Study on flexible and organizable time-resolved measurement system and technology for multi-pulsed electron beam parameter

TL;DR

This paper presents a flexible, multi-pulsed electron beam measurement system using dual-imaging and optical splitting to analyze beam profile and divergence with 2ns resolution across three pulses.

Contribution

It introduces a novel measurement system combining dual-imaging and optical splitting to differentiate and analyze multiple pulses in electron beams.

Findings

Achieves 2ns time resolution for beam measurements.

Capable of analyzing three pulses simultaneously.

Provides detailed beam profile and divergence data.

Abstract

The proof test and debugging of the multi-pulsed electron accelerator, Dragon-2,requires a thorough comprehension of the quality of the beams. This puts forward a rigid requirement on the measurement system that it should have the ability that not only differentiates the three pulses on the whole but also tells the details of each pulse.In the measurements, beam energy is converted by a target to the Optical Transition Radiation (OTR) light, the information carried by which provides a good approach to measure beam profile and divergence simultaneously. Combining with this characteristic of OTR light, the concept of dual-imaging method is adopted in the design of optical imaging system.

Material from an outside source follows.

First-principles data

r2SCAN predicts that ZrNi₂Ge₂ (I4/mmm) has an incompressibility of 162 GPa. r2SCAN predicts that LuPd₂Si₂ (I4/mmm) has a mean atomic volume of 16.5 Å^3/atom. r2SCAN predicts that SrPd₂AuZn₂ (Cmmm) has a formation energy ΔEcp relative to the most competing phases of 44 meV atom⁻¹ and a total DOS at the Fermi energy of 0.37 per eV per atom. r2SCAN+rVV10 predicts that orthorhombic dicobalt phosphide has a formation energy of -0.42 eV per atom. Measurements on Co2P (Pnma) find a formation enthalpy of -187.4 kJ/mol (rhomb, 298 K). r2SCAN predicts that LiY₂CuSe₄ (R3̄m) has a calculated bandgap energy of 0.94 eV. r2SCAN+rVV10 gives Rb2WS4 (Ama2) a formation energy of -1.11 eV per atom. r2SCAN+rVV10 predicts that NaTiF₄ (P2₁/c) has a formation energy of -3.50 eV per atom. r2SCAN predicts that La₃Ir₂Pt (R3̄c) has a magnetic moment per atom of 0.00 μB/atom. HSE06 predicts that Lu2TaO4(AsO4) (I-4m2) has a calculated bandgap energy of 5.90 eV. r2SCAN gives YIrB (P6₃/mmc) a calculated bandgap energy of 0.00 eV. r2SCAN gives Ra₃Tm₄O₉ (R3̄) (remark: 4f moments left out) a magnetic moment per atom of 0.00 μB/atom. r2SCAN+rVV10 predicts that zinc-blende gallium arsenide (F4̄3m) has a crystallographic density Dx of 5.34 g cm⁻³, a formation energy ΔEcp relative to the most competing phases of -441 meV atom⁻¹ and an E_coh of 3.49 eV per atom. In experiments on it, the density is 5.32 g/cm³ (semi-insulating) and the cohesive energy is 3.17 eV per atom (enthalpy of atomisation). r2SCAN predicts that WOs₃B (P6₃/mmc) has a shear modulus of elasticity of 142 GPa and an E-modulus of 378 GPa. PBE gives Zr₂AlSi (Amm2) a magnetic moment per atom of 0.00 μB/atom. r2SCAN predicts that ScV₆Ge₆ (P6/mmm) has a formation energy of -0.47 eV per atom. PBE force theorem, mean field predicts that Mn₂RhPt (Fm3̄m) (transition: Curie) has a Curie temperature TC in the mean-field approximation (force theorem) of 287 K. r2SCAN predicts that Hf2Ni2Sn (Pmn21) has a crystallographic density Dx of 11.04 g cm⁻³, a formation energy ΔEcp relative to the most competing phases of 118 meV atom⁻¹, an E_coh of 5.55 eV per atom and a total DOS at the Fermi energy of 0.28 per eV per atom. r2SCAN predicts that Ca₃In₂Te₄ (R3̄m) has a formation energy of -1.33 eV per atom. r2SCAN predicts that NiIrBe2 (Fm-3m) has a shear modulus of elasticity of 128 GPa and an E-modulus of 324 GPa. r2SCAN+U predicts that Li₂FeO₃ (C2/m) has a crystallographic density Dx of 3.80 g cm⁻³. r2SCAN+rVV10 predicts that SrMn2O4 (P21/m) has a crystallographic density Dx of 5.44 g cm⁻³ and an E_coh of 5.34 eV per atom. r2SCAN+U predicts that FeO (iron(II) oxide) (C2/m) has a crystallographic density Dx of 5.78 g cm⁻³ and a formation energy ΔEcp relative to the most competing phases of 107 meV atom⁻¹. In experiments on FeO (wustite, Fm-3m), the density is 5.956 g/cm³ (X-ray density from cell volume, diffraction). r2SCAN+U predicts that NaBaVO4 (P-1) has a crystallographic density Dx of 4.22 g cm⁻³ and a formation energy ΔEcp relative to the most competing phases of 19 meV atom⁻¹. r2SCAN, at 0 K, by one route predicts that SmFeO₃ (samarium orthoferrite) (R3c) has a spontaneous polarization of 37.4 μC/cm².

To avoid interference of the system optical parameters with one another, the original system is separated into two parts by functions, one for beam profile measurements and the other for divergence measurements. Correspondingly a splitter is interposed immediately after the OTR target which splits the light into two parts in perpendicular directions, one part forming a beam spot, and the remaining becoming polarized through a polarizer and imaged by an OTR lens and forming a beam divergence pattern. Again the use of splitters helps the light beam enter different framing camera for different use.With a time resolution of 2ns, the system can provide 8 frames of beam details within any one of the three pulses,at the same time as acquiring the quality of the three pulses on the whole.